(Beginning of EXCERPTED TEXT)

Subject: Re: memory (re-)allocation woes
To: NetBSD Kernel Technical Discussion List <tech-kern@NetBSD.ORG>
From: theo borm <theo4490@borm.org>
List: tech-kern
Date: 11/27/2004 21:55:55
dear Greg,

Thanks for the reply and for taking the time to check if you can
replicate my problems. I've added some more comments and
new issues below....

Greg A. Woods wrote:

>[ On Saturday, November 27, 2004 at 16:05:29 (+0100), theo borm wrote: ]
>  
>
>>Subject: memory (re-)allocation woes
>>
>>As a follow-up to my previous post, I checked if the same
>>problem (user program memory allocation freezing/rebooting
>>a 1.6.2 system) does occur in simpler set-ups. I ended up
>>adding local root and swap disks to some of the cluster
>>nodes and did fresh installs of 1.6.2 on those.
>>
>>I am sad to say that it does.
>>    
>>
>
>No problem for the slightly more portable (architecture-wise) version
>attached below on my AlphaServer 4000 (2x400MHz, 1.5GB RAM, 2G swap)
>
>14:32 [703] $ /sbin/swapctl -lk
>Device      1K-blocks     Used    Avail Capacity  Priority
>/dev/ld0b     2048256   452360  1595896    22%    0
>
>14:32 [704] $ ulimit -a
>time(cpu-seconds)    unlimited
>file(blocks)         unlimited
>coredump(blocks)     unlimited
>data(kbytes)         1048576
>stack(kbytes)        32768
>lockedmem(kbytes)    262144
>memory(kbytes)       2048000
>nofiles(descriptors) 13196
>processes            4116
>
>14:29 [702] $ ./trealloc 1048576 1048576 
>[[ .... ]]
>step 342: reallocating 359661568 bytes... trealloc: realloc() failed: Cannot allocate memory
>  
>
I note that the program could not (re-) allocate 342 Mbyte, which
is about a third of the memory available to user processes:

data(kbytes)         1048576


I've now also set this parameter to less than (mem+swap)
and now my little program at least *sometimes* exits gracefully....
If I run /two/ instances at once (with the same resource limit), then
one *still* gets killed; you may want to give that a try as well...
(there is no need to start allocating at 1Mbyte though; this will
only increase the time you have to wait)

This makes this configuration parameter of not much use,
even not to prevent user processes from being killed by
the kernel for (naively) allocating more than a third of
the memory available to them.... (in this case on a
512+512Mbyte system with a 512 MB data limit it got killed
allocating ~170Mbytes :-( )

(End of EXCERPTED TEXT)

**WORK REQUIRED**
List every limit in the "ulimit -a" output of the message about memory (re-)allocation woes that has a number rather than "unlimited" as its value, and give that number for each.

(Beginning of DATASET CONTENT)

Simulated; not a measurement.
{"property": "adsorption energy", "adsorbate": "PH3", "adsorbate_name": "phosphine", "adsorbate_formula": "H3P", "surface": "TiN(111), with a full layer of O in the places of the next N", "series": ["Adsorption of the hydrides of Si, P, S and Cl on TiN(111), with a full layer of O in the places of the next N, changing the element", "Adsorption of the hydrides of group 15 on TiN(111), with a full layer of O in the places of the next N, changing the element", "Adsorption of PH3 on TiN(111), changing how the surface is ended"], "definition": "The energy of the slab with one adsorbate, less those of the relaxed clean slab and the free adsorbate, so that a negative one means binding. It has no zero-point, thermal or spin–orbit term.", "method": "Plane-wave PAW DFT, with a dipole correction and Gaussian smearing of 0.2 eV, extrapolated to none. r²SCAN+rVV10 relaxed the slabs at a cutoff of 570 eV with a shifted 2×2 mesh, and their energies are single points with a shifted 3×3 mesh. rev-vdW-DF2 and vdW-DF2 each relaxed the lowest structure and its references again, with no search of its own (so a looser form may be lower in it) and with the slab scaled to its own lattice, at 510 eV (570 for vdW-DF2). The free adsorbate is in a box, at Γ with 0.01 eV of smearing. The DFT code's cutoffs are the middle of a smooth edge, and its single points have its search for lower electronic states. The slab's runs have no spin.", "slab": "The slab was cut from the bulk crystal, with 7 atomic layers, of which 4 are Ti. The lowest 3 are held at the bulk's places. A held layer of O covers its back. Its cell has 48 Ti, 36 N and 24 O, and one adsorbate on one side, which is 1.08 per nm².", "search": "The learned potential PET-MAD with D3 and another learned potential proposed poses from 208 starts and 48 further moves. DFT took a few steps in 10 trials, and went on to relax 4. The search was for the whole molecule, and didn't look for its reactions, whose products may lie much lower. Starts were put in contact, so a barrier may lie between the gas and a structure here.", "known_errors": "This sort of face wasn't checked against measurements. On others r²SCAN+rVV10 mostly bound small adsorbates too strongly, with mean errors of 23% for atoms, radicals and CO on bare metals, 31% for other molecules there and 41% on bare conducting compounds. Against the RPA on its own structures, on Cu, Ru, Mo and TiN, r²SCAN+rVV10 bound molecules more strongly by 0.42 eV on average (44%, in 38 cases), and atoms and radicals by 0.45 eV (12%, in 17). rev-vdW-DF2 did so by 21% and 13%. In 70 random cases, two searches that were at least as thorough as this one differed by over 0.05 eV in five (by up to 1.2 eV, or about 50%), and in a sixth only one of them found a minimum with the molecule whole. So a lower structure is missed in a few per cent or more. In 25 cases, 1.3 to 2 times the area moved the energy by 0.02 eV on average (1%), and 0.19 at most. On ten metallic faces two more held layers moved CO's and O's energies by 0.06 eV on average (2%), and by 0.13 at most.", "notes": ["The full, ordered layer is an idealised ending."], "adsorption_energy_eV": {"r²SCAN+rVV10": -0.19, "rev-vdW-DF2": -0.18, "vdW-DF2": -0.2}, "agreement": "The 3 functionals agree on the sign. They span 0.02 eV, or 11% of r²SCAN+rVV10's value.", "in_r²SCAN+rVV10": {"geometry": {"about": "A bond here is a distance within 0.4 Å of the sum of two covalent radii, or 0.3 Å with H.", "binding": "No atom of it is within bonding distance of the surface, and it has no ordinary hydrogen bond.", "pair_that_comes_nearest_to_a_bond_ang": {"adsorbate P to surface Ti": 3.99}, "height_of_its_lowest_P_over_the_outermost_O_ang": 2.98, "its_most_changed_bonds_free_and_adsorbed_ang": {"P–H": [[1.419, 1.42], [1.419, 1.419], [1.419, 1.419]]}, "largest_move_in_the_slab_but_for_H_ang": {"Ti": 0.01}, "shortest_distance_to_its_periodic_images_ang": 8.35}, "parts_of_the_energy_eV": {"straining_the_slab": 0.0, "straining_the_adsorbate": 0.0, "joining_the_two_in_those_shapes": -0.19}, "rVV10's_term_within_the_whole_eV": -0.14, "bader_charges_e": {"net_on_the_adsorbate's_atoms": 0.02}, "dipole_of_the_free_adsorbate_debye": 0.64, "work_function_clean_and_covered_eV": [5.64, 5.54], "d_band_centre_of_the_clean_site_from_the_fermi_level_eV": {"Ti": 0.69}, "vibrations": {"about": "Harmonic and unscaled. The slab is fixed. Modes against the surface are rough, and those under 100 cm⁻¹ aren't listed.", "free_per_cm": [2404, 2403, 2392, 1132, 1132, 1000], "adsorbed_per_cm": [2402, 2398, 2386, 1130, 1125, 994, 175, 161], "change_of_zero_point_energy_on_adsorption_eV": 0.03}, "other_relaxed_structures": [{"binding": "Its P is bonded to 1 Ti of the surface.", "closest_bonds": ["adsorbate P (which had bonds to 3 H) to surface Ti (which had 3 N and 3 O among its neighbours), 2.66 Å"], "energy_from_the_same_zero_eV": -0.15}], "structure": {"about": "In Å, from the slab's nearest atom, with z along the outward normal.", "cell_ang": [[10.347, 0.0, 0.0], [-5.174, 8.961, 0.0], [0.0, 0.0, 26.0]], "adsorbate": ["P 2.80 0.62 2.97", "H 2.44 0.49 4.34", "H 2.53 2.01 2.95", "H 1.51 0.28 2.51"], "nearest_atoms_of_the_slab": ["O 0.00 0.00 0.00", "O 2.58 1.50 0.00", "O 2.58 -1.50 0.00", "Ti 0.86 1.50 -0.93", "O 2.59 4.48 0.00", "O 5.18 0.00 0.00", "Ti 0.87 -1.48 -0.93", "Ti 3.46 0.01 -0.92", "O 0.00 2.99 0.00", "O 5.17 2.99 0.00"]}}, "as_the_other_functionals_relaxed_it": {"rev-vdW-DF2": {"lattice_longer_by_percent": 0.1, "distance_from_its_P_to_Ti_ang": 4.06}, "vdW-DF2": {"lattice_longer_by_percent": 2.5, "distance_from_its_P_to_Ti_ang": 4.14}}, "orbital_levels_from_the_vacuum_eV": {"about": "An empty level within 1.2 eV of the vacuum is left out.", "r²SCAN+rVV10": {"free_adsorbate": {"highest_filled": -6.95}}}, "runs_below": "They are those on the slab with its adsorbate, and any that ran out of memory. The references' had like inputs, and are left out with their warnings. The first steps were stopped after six on purpose, which the DFT code can call a failure.", "run_times": ["relaxations with a learned potential, and not DFT (112 atoms): 17 s on one shared H100.", "search for poses with the learned potential PET-MAD-S 1.6.0 and D3 (112 atoms): 696 s on 16 vCPUs (Intel Xeon).", "r²SCAN+rVV10 first steps from several poses in the DFT code, 3 runs (112 atoms): 387 to 920 s each on 8 vCPUs (AMD EPYC).", "r²SCAN+rVV10 relaxation, 3 runs (112 atoms): 93 to 116 s each on 8 vCPUs (AMD EPYC).", "r²SCAN+rVV10 forces at displaced structures, for vibrations, in the DFT code (112 atoms): 2,261 s on 8 vCPUs (Intel Xeon).", "r²SCAN+rVV10 single point, 4 runs (112 atoms): 403 to 630 s each on 8 vCPUs (AMD EPYC).", "rev-vdW-DF2 relaxation (112 atoms): 185 s on 8 vCPUs (AMD EPYC).", "rev-vdW-DF2 single point (112 atoms): 144 s on 8 vCPUs (AMD EPYC).", "vdW-DF2 relaxation (112 atoms): 353 s on 8 vCPUs (AMD EPYC).", "vdW-DF2 single point (112 atoms): 163 s on 8 vCPUs (AMD EPYC)."]}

(End of DATASET CONTENT)

**TASK RESULT**
- data(kbytes): 1048576
- stack(kbytes): 32768
- lockedmem(kbytes): 262144
- memory(kbytes): 2048000
- nofiles(descriptors): 13196
- processes: 4116